# Is there a cantor pairing function for spirals?

Similarly to how cantor pairing function works by pairing two numbers >=0 to 1 unique number >=0, and where the ordering goes zig zag like dovetailing, is there a way to map numbers including negative ones to unique numbers but for a spiral pattern?

In this image, the center is centered on (0,0). Given a square of odd length, i.e. 1, 3, 5, 7..., does there exist a function that can map the coordinates to the ones indicated in red font?

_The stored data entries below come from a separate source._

compound; symmetry; theory; interband part of Im ε(ω) at a photon energy of 5 eV
Sr2Ir3RhY4; P-4m2; ML-DFT (r2SCAN); 6.57
Ti3PdNi2Cu; Fd-3m, No. 227; ML-DFT (r2SCAN); 8.5
Ba6Sr8DyMg7; Pmn2_1, No. 31; ML-DFT (r2SCAN); 1.96
Ho2RuPd2; I4/mmm, No. 139; ML-DFT (r2SCAN); 9.0
V36Fe3B19W6; Amm2; ML-DFT (r2SCAN); 11.8
La2Rh2Al3; C2/m, No. 12; ML-DFT (r2SCAN); 7.37
ScZn2Ga; P6_3/mmc, No. 194; ML-DFT (r2SCAN); 9.5
K2AgInSb2; Ibam, No. 72; ML-r²SCAN+rVV10; 6.11
Sr5Y6Zn3Sn8Rh; Pmmm, No. 47; ML-DFT (r2SCAN); 7.25
LaPd6B4; P-6m2; ML-DFT (r2SCAN); 8.29
Mn6Cu9Te5Se12O8; Amm2, No. 38; ML-DFT (r2SCAN); 5.19
CaCo2Rh5; Immm, No. 71; ML-DFT (r2SCAN); 5.39
Mg8Zn5Co2NiRu; P3m1, No. 156; ML-DFT (r2SCAN); 4.68
La2Au2InGa3; P-42m, No. 111; ML-DFT (r2SCAN); 7.66
SrZnGa2Sn; Imm2, No. 44; ML-DFT (r2SCAN); 5.19
DyLiPb; P6_3mc, No. 186; ML-DFT (r2SCAN); 8.8
ScPdCuAl; F-43m, No. 216; ML-DFT (r2SCAN); 11.0
La3Ni2IrIn3; P-62m, No. 189; ML-DFT (r2SCAN); 7.33
Gd6HfZr15Sn2; P1, No. 1; ML-DFT (r2SCAN); 7.36
SrLaSi3; Cmcm, No. 63; ML-DFT (r2SCAN); 7.91
Sr2Sc2Al; Fdd2, No. 43; ML-DFT (r2SCAN); 3.69
Fe6ZnGa2; P-62m, No. 189; ML-DFT (r2SCAN); 7.10
Ni2MgAlB; P4/mmm, No. 123; ML-DFT (r2SCAN); 8.18
HfCu4Ag; F-43m, No. 216; ML-DFT (r2SCAN); 7.51
TmIrZn11; C2/m, No. 12; ML-DFT (r2SCAN); 7.13
AlSi4Mo5IrAu2; I4mm; ML-DFT (r2SCAN); 12.4
Pd2PtNb2; Cmmm, No. 65; ML-DFT (r2SCAN); 10.9
CaRu2SiZn; I4mm, No. 107; ML-DFT (r2SCAN); 6.28
La4Ag; I-42d, No. 122; ML-DFT (r2SCAN); 3.61
Sc2PdIr2; C2/m, No. 12; ML-DFT (r2SCAN); 11.3
LaRu2Si; Cmcm, No. 63; ML-DFT (r2SCAN); 8.37
Zr24Ge36O5; C2/m; ML-DFT (r2SCAN); 12.9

Like (0,0) -> 0, (1, -2)->11?

Does anyone know?

Thanks

• Are you asking for an explicit function that describes the mapping? – MCT Jul 15 '16 at 17:53
• I would prefer an explicit formula if it exists. – omega Jul 15 '16 at 17:55

Given two integers $x$ and $y,$ here's a formula for the position $f(x,y)$ of the pair $(x,y)$ in the spiral sequence.
First let $s$ be whichever of $x$ and $y$ has greater absolute value. (If $x$ and $y$ have the same absolute value, just set $s=x.$) Then
$$f(x,y)=\begin{cases} 4s^2-x+y, &\text{if }s \ge 0,\\ 4s^2+(-1)^{\delta_{s,x}}(2s+x+y), &\text{if }s < 0. \end{cases}$$
Here $\delta_{s,x}$ is the Kronecker delta, which is $1$ if $s=x,$ and $0$ otherwise.